John Major yesterday launched an appeal to Liberal Democrats to switch to Conservatism if they were disaffected by Paddy Ashdown's decision to tilt his party towards a post-election deal with Labour.

In his first response to Mr Ashdown's decision to abandon "equidistance" between the two main parties, the Prime Minister suggested that Tories and dissident Liberal Democrats could make common cause against "the divisive, illiberal force of socialism and state control".

Mr Major went out of his way in his speech to the Welsh Tory conference at Llangollen to appeal to the significant minority of Liberal Democrats he believes are opposed to Mr Ashdown's decision. He praised "the ancient Liberal virtues of individual liberty, of limiting the state and of ever wider opportunity".

Declaring that "those Liberals" who still support such ideals "are welcome to join us", Mr Major added: "Only the Conservative Party now stands for these values. And we are open to anyone who shares them."

Mr Major was scathing about Mr Ashdown, who he said would "no doubt be happy to be minister of morris dancing" in a Tony Blair-led cabinet. But he added that Mr Ashdown's announcement of "the death of Liberalism as an independent political force is of some significance".

He declared: "Whatever our quarrels with the Liberals, we should acknowledge that in parts of Wales they have fought socialism as vigorously as us. So I suspect there will be some Liberals who cannot stomach being a wholly- owned subsidiary of the Labour Party."

A large part of Mr Major's speech, however, was devoted to pressing the Tories' newly sharpened goal of protecting the "sovereignty of Britain" against what he said were the designs Labour had upon it with its objective of a federal European "superstate" and its plans for Scottish and Welsh devolution.

Mr Major said the prospect of the UK's break up was of a "different dimension" to other issues separating the parties.
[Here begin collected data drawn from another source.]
Computed values

Formula & Symmetry & System & Functional & Remark & Work function [eV] & measured \\
\hline
monoclinic Cu1 In2 & #12 & (010) slab, 7.1 Å slab & GGA-PBE & - & 4.10 & - \\
trigonal Te & P3221 & (10-11) surface, 14.8 Å film & LDA & - & 4.80 & Te (P3121): work function = 4.7 eV (contact potential) \\
monoclinic Fe1 Nb1 Se4 & #8 & sheet, 5 ML & LDA & doubtful & 5.00 & - \\
GeC & R-3m & (11-20) surface, 16.3 Å film & LDA & - & 4.71 & - \\
hexagonal Ni3 Sn1 & #194 & (0001) slab, 10.5 Å slab & RPBE & - & 4.54 & - \\
Ga2 Ir1 Li1 & - & (110) film, thickness ≈ 8 Å, Mg substituted for the outermost Li & RPBE & - & 3.73 & - \\
Be1 Ni1 & - & (110) film, thickness ≈ 11 Å, Ti substituted for the outermost Be & PBE+SOC & - & 2.63 & - \\
orthorhombic Ni2 Pd1 Pt1 & #47 & (110) slab, 6.5 Å slab & GGA-PBE & - & 5.15 & - \\
B2 CuZn & - & (110) slab, 10.3 Å slab & GGA-PBEsol & - & 4.78 & - \\
Ca1 Cd3 & - & (111) film, thickness ≈ 13 Å, Y substituted for the outermost Ca & GGA-PBEsol & - & 3.53 & - \\
FeCoPd2 & Pmmm & (110) surface, 8.7 Å film & LDA & - & 5.26 & - \\
NiSe & - & (11-20) film, about 10 Å thick, with Te for the outermost Se & PBE+D2 & - & 4.52 & - \\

DFT results

Calculations on the (211) surface of Cd2SnGeP4 in I-4 with DFT-r2SCAN yield a surface energy γ of 0.75 J/m². With DFT-PBEsol, we obtain for LaMgBi2 in P4/nmm a net spin moment of 0.00 Bohr magnetons per atom.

{"compound": "La3NiN3", "space_group": "P4/mmm", "method": "vdW-DF-C09", "volume per atom [A^3/atom]": 17}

## As2 Ca1 Pd2 Sc1 [P6₃/mmc]
r²SCAN results
L* (CIELAB colour): 68
CIELAB a* (+ red, − green): 0.00
CIELAB b* (+ yellow, − blue): -3
CIELAB chroma: 3

## Bi1 O4 Te1 [C2/c]
r²SCAN results
L* (CIELAB colour): 46
CIELAB a* (+ red, − green): -4
CIELAB b* (+ yellow, − blue): -4
CIELAB chroma: 6

## PtTe2I [C2/m]
r2SCAN+rVV10 results
L* (CIELAB colour): 80
CIELAB a* (+ red, − green): -4
CIELAB b* (+ yellow, − blue): -4
CIELAB chroma: 6

## LaAgSi2 [P21/m]
r²SCAN results
L* (CIELAB colour): 77
CIELAB a* (+ red, − green): 2
CIELAB b* (+ yellow, − blue): 3
CIELAB chroma: 4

First-principles data

C14 Laves phase TiFe2 (space group P6_3/mmc, #194), -2% biaxial strain in the (11-20) plane by MACE-MPA-0 (machine-learned potential) -> energy relative to the unstrained cell 8.433 meV/atom, mean in-plane stress, positive in tension -5.300 GPa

Simulation summary

Mg4Se3 in P-43m
functional: DFT (r2SCAN)
hole effective mass in the lightest direction: 0.50 m₀
largest principal effective mass of holes: 0.50 m₀
density of states effective mass of holes m_dh: 2.12 m₀
splitting between the top two valence bands at the VBM: 1.83 eV
minimum splitting between the top two valence bands near the VBM: 1.54 eV
abs(E_v↑ − E_v↓): 0.00 eV

LaCoO3 in P-1
functional: DFT (r2SCAN)
hole effective mass in the lightest direction: 3.04 m₀
largest principal effective mass of holes: 6.33 m₀
density of states effective mass of holes m_dh: 7.20 m₀
splitting between the top two valence bands at the VBM: 0.39 eV
minimum splitting between the top two valence bands near the VBM: 0.02 eV
abs(E_v↑ − E_v↓): 0.09 eV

He said Labour had "cooked up" the idea of a Welsh Assembly - and its variable plans for English regional assemblies - to justify keeping Labour's over-representation of Scotland at Westminster after the creation of a Scottish parliament.

He said: "The people of Wales would have foisted upon them a whole new layer of bureaucracy and a whole new class of politician just so that Labour can protect their narrow party political interest in Scotland."

Labour's plans for a Welsh assembly were "an insult to Wales", he declared, adding: "They carry no conviction, they are the left-overs of the plans for Scotland."

His speech showed little sign of Tory anxiety over the party's slump - underlined by a Gallup poll in yesterday's Daily Telegraph giving Labour a 39.5 per cent lead.

Mr Major told BBC Radio Wales before his speech: "I believe that when it comes to a general election, when there is a real choice to be made about the future of the country and its direction, these mid-term fluctuations will even out."